Definition
The ground-based equipment in a Secondary Surveillance Radar (SSR) system that transmits coded interrogation signals to aircraft transponders and receives the coded reply signals sent back. The replies are decoded to display the aircraft's identity (squawk code) and, when Mode C or Mode S is used, altitude information on the controller's radar scope.
Plain English
It is the ground unit that sends out a question signal to the aircraft and listens for the answer that the aircraft's transponder sends back. That answer tells the controller which aircraft is which and how high it is flying.
Context Anchor
Seen in instrument flying discussions of radar services, transponders, and how air traffic control identifies aircraft on a radar display.
Derivation
A 'beacon' is a signal source meant to be detected. In this system the ground equipment sends an interrogation and the aircraft's transponder acts as the beacon by replying — so the ground unit is described as a beacon transmitter/receiver because it both sends the prompt and receives the beacon reply.
Why Pilots Care
It allows ATC to positively identify the aircraft and receive its altitude, enabling safe separation from other traffic in controlled airspace.
Intuition Check
Do not think of this as a radar screen in the aircraft.

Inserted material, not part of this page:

Calculated properties

| compound | symmetry | system | theory | result |
|---|---|---|---|---|
| ordered In0.6Al0.4P0.6Sb0.4 | Cm | - | DFT (r2SCAN) | lattice constant a 7.334 Å; lattice constant b 4.246 Å; lattice constant c 17.56 Å; density 4.507 g/cm³; mean distance to the nearest neighbour 2.537 Å; mean distance from In to its 4 nearest neighbours 2.635 Å |
| ClNaO2 | C2/c | chlorine-site selenium, 1 in every 6 substituted | hybrid DFT (HSE06) | lattice constant a 6.610 Å; lattice constant b 6.596 Å; lattice constant c 6.482 Å; mean distance from the doped site to its 2 nearest neighbours 1.676 Å; change in volume per atom 0.989 % |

It is the aircraft’s reply unit: it listens for a radar request and sends back a coded answer.
Example Sentence 1
The radar beacon transmitter/receiver at the ATC facility interrogates the aircraft's transponder and displays the returned code and altitude on the controller's scope.
Example Sentence 2
Before entering Class B airspace the pilot confirmed the radar beacon transmitter/receiver was set to altitude mode.